What needs do the Orlando Magic need to fill early in the season that they can actually fill before February?
McMillan: The shooting has to get better. The Magic might get some help soon once Jodie Meeks is ready to go.
Palmer: Does chemistry count? That is what the Magic need right now. These guys look lost together on the court. Nobody knows each other’s tendencies, the ball does not move, guys are not willing to pass and the communication on defense has been poor. If there is one area where the Magic need to improve it’s chemistry.
Grullon: This team needs a player who can be a threat to score consistently. Evan Fournier has had his moments and is a threat to shoot from the outside. But he has not proven he can do it consistently. Payton has had some good start to games, but for some reason he then becomes invisible on offense and the Magic offense deteriorates as a result. Ibaka has been wildly inconsistent in the first three games. The expectation was for Ibaka to assume a larger role on the offensive end with the Magic, but early on he has not been a player that has shown the ability to carry this team on the offensive end.
The Magic need to go out in the trade market and try to acquire a player that can be a threat to shoot the ball and also to drive it to the hoop without hesitation. It will not be easy to acquire a player with this set of skills, but with the collection of assets that the Magic have available, they should be able to make a strong offer for a player that can make a difference right away.

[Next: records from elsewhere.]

Estimates from a network trained on simulations (not calculations):

Calculations on melt-quenched amorphous Si0.61Ti0.39O1.479N0.347 with ML-r2SCAN (remark: a learned potential made the glass) yield an estimated band gap Eg including band-tail states of 2.18 eV.
Calculations on ZnHgH10C8N5Cl3 (#12) with ML-r2SCAN+rVV10 yield a CBM effective mass of 1.97 m_e.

ML-DFT (r2SCAN) gives SrPd2S3 (P41212) an optical permittivity ε_opt of 8.5.
an ML model of a dielectric-dependent hybrid+SOC gives the β-AlGaO3–β-Ga2O3 heterointerface on β-Al1.5Ga0.5O3(−201) (remark: this method failed a lab check) a VBO (β-AlGaO3 relative to β-Ga2O3) of -0.22 eV.
ML-DFT (r2SCAN) gives ThPdAs (P3m1) (remark: without LO-TO splitting) a highest-frequency Γ mode without LO–TO splitting of 184 1/cm.
ML-DFT (r2SCAN) gives Sr2Mg3As2O2 (I4/mmm) (remark: without LO-TO splitting) a highest-frequency Γ mode without LO–TO splitting of 478 1/cm.
ML-DFT (r2SCAN) predicts that KBaZrTaO6 (F-43m) (remark: without LO-TO splitting) has a highest-frequency Γ mode without LO–TO splitting of 850 1/cm.
ML-DFT (r2SCAN) predicts that PrTaOBr2 (Pmc2_1) has a hole mass of 2.01 m₀.
ML-r2SCAN+rVV10 gives a-Bi2O3-PbO (molar ratio 55:45) (remark: a learned potential made the glass) a Young's modulus E of 32.0 GPa.
ML-r2SCAN with HSE06's shift predicts that a-MgO-TeO2 (molar ratio 85:15) (remark: a learned potential made the glass; this method failed a lab check) has an estimated band gap energy by the Tauc method of 3.89 eV.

Compound	Symmetry	Case	Method	Remark	Donor level (0/+) above E$_{v}$ [eV]
ordered Hg$_{0.5}$Zn$_{0.5}$S	P$\bar{4}$	S-on-Hg antisite (SHg)	ML-DFT-HSE06	further charges may be stable	0.56
Zn$_{2}$TiO$_{4}$	C2	native O interstitial (O$_{i}$)	ML-DFT-HSE06	further charges may be stable	0.89
HgGa$_{4}$P$_{4}$S	R3m	P vacancy defect (VP)	ML-DD-RSH-CAM	further charges may be stable	1.05
Mg$_{6}$Se$_{5}$S	C2/m	Br-on-Se substitution (BrSe)	ML-r2SCAN with HSE06 band edges	further charges may be stable	2.78
AgCuFe$_{2}$O$_{4}$	P$\bar{6}$m2	Si-on-Fe substitution (SiFe)	ML-r2SCAN with HSE06 band edges	further charges may be stable	1.59
epsilon-GaSe	-	Cl-on-Se substitution (ClSe)	ML-DFT-HSE06	further charges may be stable	1.18
In$_{11}$O$_{15}$N	P1	N-on-O antisite (NO)	ML-r2SCAN with HSE06 band edges	further charges may be stable	0.65
Al$_{2}$SnSe$_{4}$	I4/m	Se-on-Al antisite (SeAl)	ML-DFT-HSE06	further charges may be stable	0.45
CaMg2Ga2P4	R-3m	P vacancy	ML-DFT-HSE06	further charges may be stable	1.01
SrSn4Te5	I4	Te vacancy	ML-DFT-HSE06	further charges may be stable	0.41
orthorhombic YCoO$_{3}$	-	Br-on-O substitution (BrO)	ML-DFT-HSE06	further charges may be stable	2.40
zircon-type HfSiO$_{4}$	-	P-on-Si substitution (PSi)	ML-PBE0	further charges may be stable	6.68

# Estimates from a network trained on simulations for real and hypothetical materials

When the (10-10) face of hexagonal CaIn9 (space group P6_3mc, #186) is calculated with ML-r²SCAN, the work function is 3.84 eV.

formula	symmetry	theory	energy of formation [eV per atom]
BeAlGa₂Co₂Ir₂	#123	ML-r2SCAN	-0.49
Bi₁₆Pb₃Si₉O₄₇(O₂)	#1	ML-HSE06	-1.69
Tl₆Ni₅Sn₈RuPt₁₂	#12	ML-r2SCAN	-0.28
YVNi₁₂Pt₈ intermetallic	#12	ML-r2SCAN	-0.25
nickel zinc boride Ni₅Zn₃B₂	#127	ML-r2SCAN	-0.25
LiPtBi intermetallic	#216	ML-r2SCAN	-0.46
magnesium zirconium oxide MgZr₁₄O₂₅	#15	ML-r2SCAN+U	-3.53
Ga₂Mo₃ intermetallic	#123	ML-r2SCAN	-0.04
YNi₂Sn intermetallic	#194	ML-r2SCAN	-0.51
CaZr₂SiPbO₈	#186	ML-r2SCANh	-3.13
Cs₂Ba₁₅Sr₂₁SiO₃₉	#74	ML-r2SCAN	-2.79
Cs4Cd7HgTe10	P21/m	ML-r2SCAN+rVV10	-0.76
ML estimates for materials that may not exist (not calculations):

Calculations on Ti2AsTe6 (space group C2/m) with ML-r²SCAN+rVV10 yield a reflectance (λ = 450 nm) of 45 %. Calculations on ScRuWRb (space group P-1) with ML-r²SCAN yield a reflectance (λ = 450 nm) of 47 %. With ML-r²SCAN, we obtain for monoclinic intermetallic YAu$_{8}$Fe$_{2}$ (space group C2/m) a reflectance (λ = 450 nm) of 55 %. With ML-r²SCAN, we obtain for orthorhombic intermetallic Ba$_{5}$Ga$_{6}$ (space group Cmmm) a reflectance (λ = 450 nm) of 43 %. Calculations on monoclinic LuTiMo$_{2}$N$_{3}$ (lutetium titanium molybdenum nitride) (space group Cm) with ML-r²SCAN yield a reflectance (λ = 450 nm) of 49 %. Calculations on orthorhombic BaMg$_{5}$CuNi$_{2}$O$_{2}$ (space group Immm) with ML-r²SCAN yield a reflectance (λ = 450 nm) of 50 %. Calculations on tetragonal Mg$_{2}$ScGa$_{8}$Fe$_{2}$Rh$_{11}$ (space group P4/mmm) with ML-r²SCAN yield a reflectance (λ = 450 nm) of 50 %. With ML-r²SCAN+rVV10, we obtain for trigonal CdAgGe$_{4}$SbN (space group P3m1) a reflectance (λ = 450 nm) of 47 %. Calculations on Si2Ge2HIr2Rh (space group P4/mbm) with ML-r²SCAN yield a reflectance (λ = 450 nm) of 44 %. With ML-r²SCAN, we obtain for tetragonal Sr$_{6}$Nd$_{2}$Zn$_{12}$Ga$_{3}$Pt$_{15}$ (space group P$\bar{4}$m2) a reflectance (λ = 450 nm) of 49 %. Calculations on tetragonal intermetallic TaMg$_{2}$Au$_{4}$ (space group I4/mmm) with ML-r²SCAN yield a reflectance (λ = 450 nm) of 54 %. With ML-r²SCAN, we obtain for triclinic Pt$_{6}$AuB$_{3}$ (platinum gold boride) (space group P1) a reflectance (λ = 450 nm) of 50 %. With ML-r²SCAN, we obtain for hexagonal Ti$_{3}$SnN$_{2}$ (titanium tin nitride) (space group P6$_{3}$/mmc) a reflectance (λ = 450 nm) of 53 %. With ML-r²SCAN, we obtain for orthorhombic ZrCo$_{5}$N$_{2}$ (zirconium cobalt nitride) (space group Immm) a reflectance (λ = 450 nm) of 51 %. Calculations on orthorhombic Sc$_{6}$Ge$_{5}$Bi (space group Immm) with ML-r²SCAN yield a reflectance (λ = 450 nm) of 48 %. Calculations on orthorhombic intermetallic Ba$_{3}$Mg$_{3}$Sn$_{8}$ (space group Immm) with ML-r²SCAN yield a reflectance (λ = 450 nm) of 58 %. With ML-r²SCAN, we obtain for monoclinic Au$_{2}$LaAs$_{2}$ (gold lanthanum arsenide) (space group C2/c) a reflectance (λ = 450 nm) of 45 %. With ML-r²SCAN, we obtain for orthorhombic intermetallic Ba$_{6}$MgZn$_{2}$ (space group Immm) a reflectance (λ = 450 nm) of 47 %. With ML-r²SCAN, we obtain for tetragonal intermetallic Ba$_{2}$Pd$_{3}$MgSc$_{4}$ (space group P$\bar{4}$m2) a reflectance (λ = 450 nm) of 41 %. With ML-r²SCAN, we obtain for orthorhombic ordered Ca$_{0.5}$Sr$_{0.5}$Ga$_{2}$ (space group Immm) a reflectance (λ = 450 nm) of 39 %. Calculations on tetragonal Sr$_{2}$Ir$_{3}$CuSb$_{4}$ (strontium iridium copper antimonide) (space group P$\bar{4}$m2) with ML-r²SCAN yield a reflectance (λ = 450 nm) of 34 %. With ML-r²SCAN, we obtain for rhombohedral intermetallic SrPt$_{9}$La$_{2}$ (space group R$\bar{3}$m) a reflectance (λ = 450 nm) of 53 %. With ML-r²SCAN, we obtain for cubic ZnSi$_{3}$Tc$_{5}$GeAu (space group Im$\bar{3}$) a reflectance (λ = 450 nm) of 47 %. With ML-r²SCAN, we obtain for cubic intermetallic LaTi$_{2}$Zn$_{20}$ (space group Fd$\bar{3}$m) a reflectance (λ = 450 nm) of 61 %.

Rossman-Reich: They need to figure out how to space the floor better. That is task No. 1. Defenses are already packing the paint and closing out driving lanes to dare the Magic to shoot. That means either Frank Vogel needs to balance the rotation to get shooting in both the starting and reserve units or the Magic need to go out and acquire starter-quality shooting. Maybe they can get it, maybe they cannot. But this is the biggest need I see. The floor spacing just has to improve.